(462f) Graphic Synthesis Method for Multi-Technique Integration Separation Sequences of Multitudinous Refinery Gases

Graphic Synthesis Method for
Multi-technique Integration Separation Sequences of Multitudinous Refinery
Gases

Xuehua
Ruan, Hongyan Xiao, Xiaobin Jiang, Xiaoming Yan, Yan Dai, Gaohong He

School of Petroleum and Chemical Engineering, State Key
Laboratory of Fine Chemicals, Dalian University of Technology, Panjin,
Liaoning, P.R. China, 124221

Corresponding
Author Email: hgaohong@dlut.edu.cn

In petroleum and
chemical industries, considerable crude oil, i.e., 3~8 %, is converted into
refinery gases and used as furnace fuels. Many valuable species in the refinery
gases, e.g., H₂, C₂H₆, C₂H₄,
C₃H₈ and C₄H₁₀, are depleted.
Currently, this wastage is going on increasing because more and more
hydro-processes are built up for refining heavy sour crude oils to high quality
products. Accordingly, the effective separation of valuable species from
refinery gases has been one of the most potential approach to improve crude oil
utilization percentage.

Nowadays,
some separation unit operations have been attempted to fractionate and reclaim
refinery gases, e.g., pressure swing adsorption, glassy polymer membrane
permeation and cryogenic condensation for recovering H₂, shallow
condensation, gasoline absorption and rubbery polymer membrane permeation for
concentrating light hydrocarbons, and distillation for further separating
hydrocarbons.

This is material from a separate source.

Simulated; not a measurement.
{"formula": "PbPu(AsO4)2", "space_group": "C2/m", "property": "magnetic ground state among collinear orders", "method": {"name": "r²SCAN", "program": "dft", "known_error": "On compounds of Ce, Yb and the actinides in our tests, it told rightly whether a magnet has a net moment or is an antiferromagnet in 29 of 41, and gave moments to 30 of 43 that have no magnetic order."}, "notes": ["The moments are spins alone, and a site's is that within a sphere whose radius is about 0.4 of its atom's shortest bond.", "The values with spin–orbit coupling rest on a further run, with no atom moved and the spins started along c. All the others leave it out. A small change in an actinide's spin doesn't show that the coupling matters little.", "A partly filled 5f shell has several states in r²SCAN, and a calculation can end in one that is up to 0.1 eV per atom above the lowest, with another gap and another ranking of the magnetic orders.", "The moments on plutonium are the spins alone, without the orbital moment, which opposes the spin and is usually as large or larger. The real moments on plutonium, and their order, may be quite different, or they may vanish.", "r²SCAN puts the filled 5f levels of plutonium too high and the empty ones too low, so the real gap may be much wider than r²SCAN's, as it was by 1.5 to 2 eV in our tests of three dioxides.", "With spin–orbit coupling a gap in r²SCAN is usually too narrow, so it needn't be nearer the real one than the gap without."], "caution": "Some of these results are doubtful; see the notes after them.", "values": {"magnetic_order": "ferromagnetic", "kind_of_order_is_decided_in_this_method": false, "net_moment_μB_per_formula_unit": 4.0, "magnetisation_T": 0.24, "site_moments_μB": {"Pu": 3.53}, "with_spin_orbit": {"sizes_of_spin_moments_μB": {"Pu": 3.34}, "net_spin_moment_μB_per_formula_unit": 3.84}, "without_it_on_the_same_k_points": {"sizes_of_spin_moments_μB": {"Pu": 3.53}, "net_spin_moment_μB_per_formula_unit": 4.0}, "list_of_orders": [{"order": "spins opposed in half of the Pu–Pu pairs at 5.16 Å and all at 7.79 Å", "energy_meV_per_magnetic_atom": -0.1}, {"order": "spins opposed in none of the Pu–Pu pairs at 5.16 Å and all at 7.79 Å", "energy_meV_per_magnetic_atom": 0.0}, {"order": "spins opposed in half of the Pu–Pu pairs at 5.16 Å and none at 7.79 Å", "energy_meV_per_magnetic_atom": 0.0}, {"order": "parallel spins", "energy_meV_per_magnetic_atom": 0}, {"order": "spins opposed in all of the Pu–Pu pairs at 5.16 Å and all at 7.79 Å", "energy_meV_per_magnetic_atom": 0.2}]}, "structure": {"cell": {"a": 8.516, "b": 5.814, "c": 7.789, "beta": 91.39}, "sites": [["Pb", "2a", 0, 0, 0], ["Pu", "2c", 0, 0, 0.5], ["As", "4i", 0.37, 0, 0.7397], ["O", "4i", 0.2495, 0, 0.5625], ["O", "4i", 0.2876, 0, 0.9295], ["O", "8j", 0.0186, 0.2581, 0.2827]], "relaxed_in": "r²SCAN", "starting_structure": "a calculated one from the Alexandria database"}, "ground_state": {"method": "r²SCAN", "program": "dft", "energy_above_hull_meV_per_atom": 46}, "notes_on_the_results": {"notes": ["By their coarse meshes of k-points, the list's energies can be several meV off.", "The lowest orders that were compared lie within 1 meV per magnetic atom of each other, so in this method the crystal would order only below about 10 K, if at all, unless other pairs of spins couple more strongly.", "The magnetic order is undecided, since the lowest states are too close to rank with confidence. One of them has opposed spins and no net moment, and the values are for another.", "No state is clearly lower than this one, of those found from six collinear starts. The list's distances and energies, per Pu, are from rougher runs with fewer k-points, on the structure relaxed from parallel spins. With the full k-points, and relaxed only where that promised a gain, the best other state lies 0.1 meV per Pu lower. That is so slight that parallel spins are shown by convention. The gap depends on the order: in r²SCAN and on the same k-points, another state, with opposed spins and no net moment, has a gap that is 0.18 eV wider. The list leaves out further states, from +0.2 up."]}}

Nevertheless, any simplex technique cannot fractionate all the
valuable components efficiently and sufficiently from multitudinous refinery
gases. It is necessary to integrate various techniques together as the hybrid
processes to achieve the recovery task. In this instance, a shortcut method is
established in this work to construct the multi-technique integration
processes, in which highly efficient separation unit operations are coupled
together within an optimal sequence to improve efficiency.

This
shortcut synthesis method is a graphic means based on expressing separation
units by vectors in composition space. Three supporting technical measures are
summarized:

1.  After
ranking components with their separation characteristics and belongings in
products, refinery gases are reduced to be pseudo-ternary mixtures of H₂,
light hydrocarbons and fuel gases, meanwhile the composition space is
visualized into triangular coordinate system.

2.  Based
on the efficiency analysis, dominant feed ranges for adsorption, condensation,
glassy and rubbery membrane separation are determined, in which the represented
technique could be more efficient than the others for the composition matched
refinery gases.

3.  Separation
operations, usually acting with the selectivity unique to a certain species
group, are estimated quickly by the shortcut calculations and then represented
with vectors in the triangular coordinate system.

The shortcut synthesis
method and its application for construct multi-technique integration systems
are sketched out in Figure 1.

The synthesis is launched by positioning the feedstock in the triangular coordinate system
according to the composition. According to the location of the feed stream, the
separation unit suitable to deal with this stream can be determined facilely by
matching with the dominant ranges. Afterwards, the shortcut calculations are
conducted by vector analysis to orientate the residue from a separation unit
and select the next separation unit.

Thanks
to running the separation unit operations in their preferred ranges and avoiding
the stream mixing with great composition difference, the multi-technique
systems designed by the expert synthesis approach can reclaim refinery gases
sufficiently and efficiently. For multitudinous refinery gases in large-scale
petrochemical complex, the overall recovery ratio for valuable species is
higher than 95 %, while the specific energy consumption is usually lower than
0.50 kWh/Nm³ refinery gases. The integration processes designed by
this means have been successfully industrialized in Sinopec and PetroChina.

Acknowledgement:

The
authors are grateful to the financial support from National Natural Science
Foundation of China (No. 21606035, U1663223, 21527812), Education Department of
the Liaoning Province of China (LT2015007), and Changjiang Scholars Program
(T2012049).